ESI yesterday provided more details on its results for the fiscal year ended January 31, 2013. As we posted after the preliminary announcement last month, total revenue was up 16% year/year to €109 million. However, the company’s cautious outlook and higher-than-expected expenses led its share price to tumble 17% in mid-day trading on the Paris Bourse. Said CEO Alain de Rouvray in prepared remarks, “the[se] results are below our expectations, impacted by an unexpected slowdown in growth at the end of our financial year and the continuation of M&A marketing and integration investments. The economic context leads to more cautious growth prospects and tighter control over operating costs. ”
The preliminary report was a bit short on details, so here’s what we learned with this new report (the annual report isn’t published yet, and will likely contain even more information):
- License revenue was up 13% to €77.5 million. New license revenue was up 7% to €17 million.
- Services revenue was up 24% to €31.5 million.
- Due to the higher expenses referenced by M. de Rouvray, pretax profit fell from 8.7% of sales in fiscal 2012 to 7.4% in fiscal 2013, and net income to 4.6% of sales, from 6.4%. Net profit for fiscal 2013 was €5 million.
- Yesterday’s report lays out why ESI’s 2013 was perhaps better than investors might think: The gross margin (a measure of the cost of doing ESI’s business) went from 70% in fiscal 2012 to 68% in fiscal 2013. Companies typically work to move this needle in the other direction; in ESI’s case, the gross margin declined in part because of a higher proportion of revenue from services. ESI sees this as a good thing, though: services to customers focus on analytical and product design methodology and often lead to future software sales.
- From the report issued last month, we know that sales by geography followed the typical pattern, with Europe accounting for 43% of total revenue; Asia up slightly to 37%; and the Americas down slightly to 20%. Orders booked from BRIC countries edged up a bit, representing 11.9% of the total in fiscal 2013 and compared with 11.5% a year ago.

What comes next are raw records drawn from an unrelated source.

Estimated by a model fitted to DFT

We ran estimated HSE06 on F at an interstitial site neighboring vanadium at an interstitial site in bixbyite indium(III) oxide and found that its binding energy (positive means attraction) for neutral pair from neutral constituents is 2.41 eV.
We ran ML-HSE06 on Mg on the C site beside a Be_Si substitution in 3C-SiC (space group F-43m) and found that its binding energy (attraction positive) for Be_Si(-1) + Mg_C(0) → Be_Si–Mg_C(-1) is 2.6 eV.
We ran ML-predicted HSE06 on a nearest-neighbor pair of Ta replacing a Zn atom and Mg substituting for Zn in wurtzite ZnO (space group P63mc) and found that its energy lowering upon pairing, Mg_Zn(0) + Ta_Zn(+3) → Mg_Zn–Ta_Zn(+3) is 0 eV.
We ran estimated HSE06 on Ag on the Ge site paired with interstitial Li in rutile GeO2 (space group P42/mnm) and found that its neutral complex dissociation energy is 3.69 eV.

None of the values below was calculated or measured; each is a machine-learned estimate of what the named method would yield. Some random noise has been added.

Property: pair binding energy; system: the Ru_i defect taken up by the V_Ge defect in SiGe (F-43m) (remark: all defects neutral); estimated HSE06 value: about 3.59 eV.
As for Mo2C(111) (ζ-Fe2N structure) covered first with S at 3.1 atoms per nm² and then with Li(110) (remark: this method has passed no lab check, and failed one on pairs that react), the relaxed work of adhesion with estimated r2SCAN+rVV10 comes out at about 2.26 J/m2.
Here the pair dissociation energy (energy needed to split the neutral pair into isolated neutral defects) for the centre in zinc-blende AlAs resulting from the capture of the Ti_i defect by the As monovacancy is given by estimated HSE06 as 2.3 eV.
Entry for one Ti atom in an interstitial position sitting between the Rh (fcc) film and the Ge(001) surface (remark: an idealized interface): estimated r2SCAN segregation energy (negative when the best interface site is more stable than a site inside the semiconductor) = about -2.94 eV.
In the case of a vacancy decorated with three Mg and one Ge on adjacent substitutional sites in silicon (remark: all defects neutral), the total binding energy from estimated HSE06 is 5.81 eV.
With exchange and correlation described by estimated HSE06, the pairing energy (isolated neutral defects minus neutral pair, positive if bound) for a defect pair in SiGe (F-43m) with the Co interstitial next to the Se_Si substitutional defect is 0.8 eV.
Note that the estimated r2SCAN solute segregation energy (energy with the dopant at its preferred interface site less that with it in the semiconductor) for interstitial Ag at the buried interface of YPd3-covered Ge(001) (remark: an idealized interface) is -1.6 eV.
For a system consisting of the Zn_i defect at the interface between Ti (hcp) and Si(001) (remark: an idealized interface), the estimated r2SCAN segregation energy (minimum dopant energy over interface sites minus its energy within the semiconductor) is about -2.5 eV.
According to estimated r2SCAN, the best-site segregation energy for one Be atom in place of a host Si atom where NiGe meets Si(110) (remark: an idealized interface) equals -1.7 eV.
In the case of In(101) deposited over 11.1 atoms of B per square nanometre on caesium chloride-type RuSi(110) (remark: this method has passed no lab check, and failed one on pairs that react), the work of separation (relaxed, with the impurity staying on whichever surface gives the lower energy) from estimated r2SCAN+rVV10 is about 1.17 J/m2.
Estimated HSE06 | the V_Hf defect with the S interstitial as its nearest neighbour in HfO2 (P21/c) (remark: all defects neutral) | defect-defect binding energy | about 8.62 eV
Modelling an interface between PdGe and Si(111) containing a single P atom replacing Si (remark: an idealized interface) with estimated r2SCAN, one finds that the energy of segregation (dopant at the optimal interface site minus dopant in the semiconductor) is about -0.8 eV.
Estimated r2SCAN | Rh(111) on β-NaFeO2-type LiGaO2(010) with 10.0 F atoms per square nanometre where the two meet (remark: not checked against measurements) | work of separation (relaxed, with the impurity staying on whichever surface gives the lower energy) | about 1.1 J/m2
Within estimated r2SCAN, the interfacial segregation energy for an interface between amorphous In0.9P0.1O1.6 and Si(001) containing interstitial B (remark: an idealized interface; a learned potential made the glass) comes to about -4.35 eV.

Machine-learning estimates, not calculations

[ML-estimated r²SCAN+rVV10] film of Fe(110) on La2SiO5(100) (remark: this method failed a lab check: a work of adhesion's change between two substrates): separation work = 1.2 J m⁻²
[ML-estimated r²SCAN+rVV10] Cu(100) (Fm-3m)/BaSe3(100) (P-421m) interface (remark: this method failed a lab check: work of separation): ideal work of separation (W_sep) = 1.88 J m⁻²
[ML-estimated r²SCAN+rVV10] LaS(100) (Fm-3m)/CaCd2P2(10-11) (P-3m1) interface (remark: this method failed a lab check: work of separation): ideal work of separation (W_sep) = 1.09 J m⁻²
[ML-estimated r²SCAN+rVV10] Na2O(111) (Fm-3m)/Y3TaO7(110) (C2221) interface: ideal work of separation (W_sep) = 0.95 J m⁻²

- Selling to major OEMs. ESI recently signed major agreements with Renault and EADS/Astrium and believes these deals show “the necessity of use of virtual prototyping solutions by major OEMs and their suppliers”.
- Continuing is acquisition strategy in a market that it believes is in a “consolidation phase”.
- Looking at SaaS and other licensing innovations, leveraging its OpenCFD acquisition.
- Improving organizational agility to better meet the global technical and transactional needs of its customers.